**Assigned task**. According to the source text on web scraping, in what format is most of the unstructured data obtained from websites?

**Source text**.
━━━━━━━━━━
Specifically, a Python module called Beautiful Soup
First, we need to know what web scraping is?
Web scraping is an automatic method to obtain large amounts of data from websites. Most of this data is unstructured data in an HTML format which is then converted into structured data in a spreadsheet or a database so that one can use it in various applications.
And that is where Python comes in, Python has many modules for that purpose only, to convert unstructured HTML data to structured data/ python variables, and do with it as you please afterwards.
Many large websites, like Google, Twitter, Facebook, StackOverflow, etc., have API’s that allow you to access their data in a structured format. This is the best option, but other sites don’t allow users to access large amounts of data in a structured form or are simply not that technologically advanced. In that situation, it’s best to use Web Scraping to scrape the website for data.
━━━━━━━━━━
**Records**.
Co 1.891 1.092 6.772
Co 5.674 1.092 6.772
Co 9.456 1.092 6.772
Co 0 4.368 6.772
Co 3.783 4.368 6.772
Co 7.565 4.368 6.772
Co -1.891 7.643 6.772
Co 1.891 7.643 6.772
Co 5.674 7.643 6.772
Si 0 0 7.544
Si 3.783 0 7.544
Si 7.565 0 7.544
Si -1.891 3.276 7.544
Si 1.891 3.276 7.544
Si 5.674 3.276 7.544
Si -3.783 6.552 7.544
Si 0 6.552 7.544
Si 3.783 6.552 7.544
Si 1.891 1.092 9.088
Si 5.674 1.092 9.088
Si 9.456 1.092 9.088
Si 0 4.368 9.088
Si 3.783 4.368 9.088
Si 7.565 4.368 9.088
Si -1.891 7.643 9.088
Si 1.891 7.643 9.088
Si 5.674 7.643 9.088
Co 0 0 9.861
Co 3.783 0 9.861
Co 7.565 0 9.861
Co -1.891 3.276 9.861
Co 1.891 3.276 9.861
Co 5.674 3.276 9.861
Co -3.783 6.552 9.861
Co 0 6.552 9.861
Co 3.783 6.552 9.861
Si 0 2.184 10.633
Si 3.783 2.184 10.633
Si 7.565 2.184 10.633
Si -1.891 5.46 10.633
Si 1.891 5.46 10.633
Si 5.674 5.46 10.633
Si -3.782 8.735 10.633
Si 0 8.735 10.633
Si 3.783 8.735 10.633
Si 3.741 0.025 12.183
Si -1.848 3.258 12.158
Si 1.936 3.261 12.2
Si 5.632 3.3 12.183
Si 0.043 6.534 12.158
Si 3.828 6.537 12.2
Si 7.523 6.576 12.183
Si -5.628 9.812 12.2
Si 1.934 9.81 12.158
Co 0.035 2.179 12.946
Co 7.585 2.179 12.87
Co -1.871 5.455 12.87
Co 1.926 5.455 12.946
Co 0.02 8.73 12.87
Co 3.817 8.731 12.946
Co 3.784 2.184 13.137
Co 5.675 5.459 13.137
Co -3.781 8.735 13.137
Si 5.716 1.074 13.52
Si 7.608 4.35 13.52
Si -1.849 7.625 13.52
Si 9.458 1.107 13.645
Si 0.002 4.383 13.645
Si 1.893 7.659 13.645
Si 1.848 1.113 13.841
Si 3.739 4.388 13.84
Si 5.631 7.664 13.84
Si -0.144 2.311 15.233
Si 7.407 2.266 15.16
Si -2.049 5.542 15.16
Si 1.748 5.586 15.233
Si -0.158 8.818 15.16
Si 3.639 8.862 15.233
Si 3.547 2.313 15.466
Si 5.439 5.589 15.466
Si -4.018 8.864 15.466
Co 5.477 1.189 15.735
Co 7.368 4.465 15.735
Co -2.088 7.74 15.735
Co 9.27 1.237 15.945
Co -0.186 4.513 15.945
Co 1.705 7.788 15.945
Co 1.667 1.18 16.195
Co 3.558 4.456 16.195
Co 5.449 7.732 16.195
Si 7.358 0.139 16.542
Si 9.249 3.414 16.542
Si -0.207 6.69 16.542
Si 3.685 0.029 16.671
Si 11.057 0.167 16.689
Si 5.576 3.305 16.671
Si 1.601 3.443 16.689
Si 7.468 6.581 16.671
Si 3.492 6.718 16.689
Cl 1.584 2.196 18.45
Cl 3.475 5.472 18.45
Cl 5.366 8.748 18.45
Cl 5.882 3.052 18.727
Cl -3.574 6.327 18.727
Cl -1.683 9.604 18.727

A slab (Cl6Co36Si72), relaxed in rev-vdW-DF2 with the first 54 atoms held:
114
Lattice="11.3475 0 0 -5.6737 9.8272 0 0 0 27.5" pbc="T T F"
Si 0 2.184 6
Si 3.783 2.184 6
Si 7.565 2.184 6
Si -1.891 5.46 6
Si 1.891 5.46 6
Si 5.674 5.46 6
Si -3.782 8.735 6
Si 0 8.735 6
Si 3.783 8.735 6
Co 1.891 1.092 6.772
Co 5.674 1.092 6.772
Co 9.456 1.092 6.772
━━━━━━━━━━
**Exercise response**. HTML